In the bull market of 1961, Icahn made $50,000—and then lost it in a week. “I have never played the market since,” he says. Instead, he got into the new field of options trading, which eventually led him into the takeover game. Since founding Icahn & Co. in 1968, he has made at least $100 million from more than a dozen deals.

Pickens, too, showed an early enterprising streak. Growing up in Holdenville, Okla., he was the baron of a large newspaper route. Though eager for more streets, Pickens was so relentlessly efficient (“100 papers in 45 minutes, using both hands”) that he agreed to take on additional routes only if they were adjacent to his. One of the streets he acquired, he remembers, was named “Gulf.”

Pickens had a geography teacher—she happened to be his aunt—who refused to give him an A no matter how well he did. “She said I wasn’t working up to my potential,” Pickens recalls. That criticism haunted him through high school, a stint as a pre-veterinary student and his sophomore year at Oklahoma State—until his father, a lawyer who worked as a land negotiator for Phillips Petroleum, told him to “get into petroleum engineering or geology or get out of school.” After graduation and four years at Phillips (which he thought was ineptly managed), Pickens Jr. struck out on his own. He did well-sites work—drilling and buying wells—wheeling from deal to deal in the ’55 Ford station wagon that was his principal asset until two backers came up with $2,500 in cash and $100,000 in credit, which allowed him to start the series of investor drilling groups that became Mesa.

Pickens and his second wife, Beatrice, 53 (he has four children by a first marriage, which ended in 1971), divide their time between a place in Palm Springs, Calif., a 14,000-acre ranch and a one-story house in Amarillo, and a 6,500-acre cattle ranch in Oklahoma, not to mention the New York hotels where Pickens sets up his command posts. When Bea goes along on business, she lends an informed and keenly interested ear. Says Pickens, “Bea’s the kind of person where you can blow up a ball, throw it in the air and tell her what game it is, and she starts playing.” Adds Bea of their 13-year marriage, “I live under a lucky star.”

In their 20-room, French-style, Westchester chateau, Carl and Liba Icahn live casually and privately. To avoid peeping neighbors, they bought the two adjacent clapboard houses. They have been married since 1979, the first for each. A dedicated suburbanite, Icahn loves to bash tennis balls on his sunken court and swim laps in his backyard pool. The problem is that he rarely bashes or swims. “He always promises that sometime he’ll have as much time for me as I want,” says Liba, 36. “At any rate, I want him to be happy and to feel fulfilled. Maybe he’ll really slow down someday.”

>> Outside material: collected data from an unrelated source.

Estimated by a model fitted to DFT

formula & theory & remark & work of separation [J/m²] \\
\hline
ZnSiAs2 (100) (I-42d) on top of BaTiO3 (100) (P4mm) & surrogate r²SCAN+rVV10 & - & 0.4 \\
VRh3 (110) (Pm-3m) on top of MgF2 (110) (P42/mnm) & surrogate r²SCAN+rVV10 & this method failed a lab check: work of separation & 0.9 \\
CuGaSe2 (110) (I-42d) on top of LaGaO3 (100) (Pnma) & surrogate r²SCAN+rVV10 & - & 1.2 \\
Cmcm TaB(001) on Pnma TiB(001) & surrogate r²SCAN+rVV10 & - & 4.5 \\
RuSi (100) (P213) on top of SrCaSi (100) (Pnma) & surrogate r²SCAN+rVV10 & - & 1.9 \\
P4/mmm Sr2Nb5O9(001) on R-3m PdCoO2(0001) & surrogate r²SCAN+rVV10 & - & 3.6 \\
MoS2 (0001) (P63/mmc) on top of YOF (0001) (R-3m) & surrogate r²SCAN+rVV10 & - & 0.3 \\
P-3m1 Ag2F(01-11) on Fm-3m ScS(100) & surrogate r²SCAN+rVV10 & - & 1.7 \\
LaNi2 (110) (Fd-3m) on top of ZnTiO3 (10-14) (R-3) & surrogate r²SCAN+rVV10 & this method failed a lab check: work of separation & 2.1 \\
C2/m CuAl(001) on Fm-3m Ag(100) & surrogate r²SCAN+rVV10 & - & 2.6 \\
Al3Sc(111) on TaN-ended Ta2N(10−11) (ε-Fe2N structure) & surrogate r²SCAN+rVV10 & this method has passed no lab check, and failed one on pairs that react & 2.5 \\
BiVO4 (010) (Pbcn) on top of Ta3N5 (110) (Cmcm) & surrogate r²SCAN+rVV10 & - & 1 \\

It won’t be soon. If Icahn actually succeeds in taking over TWA, says one industry analyst, he’ll have to “brace up for one hell of a honeymoon.” Just one problem facing the troubled airline: negotiations with mechanics’ and flight attendants’ unions, from whom TWA wants wage concessions.

Some observers say the tide may be turning against takeover artists like Icahn and Pickens. The controversial Delaware court ruling sets a daunting precedent. Companies are scrambling to find other new anti-takeover defenses, and bills have been introduced in Congress to curtail hostile raids.

But the giants of raiding may come up with new trick plays of their own. “There’s no doubt the game has changed,” Pickens admits. “We’re resting now, working 12 hours a day instead of 18. But we’re thinking about a lot of things. If you have a deal that makes sense, there’s no trick to getting the money together. It may not be mergers and acquisitions. It may be something else.” That alone ought to keep the corporate counterplotters brainstorming a while longer.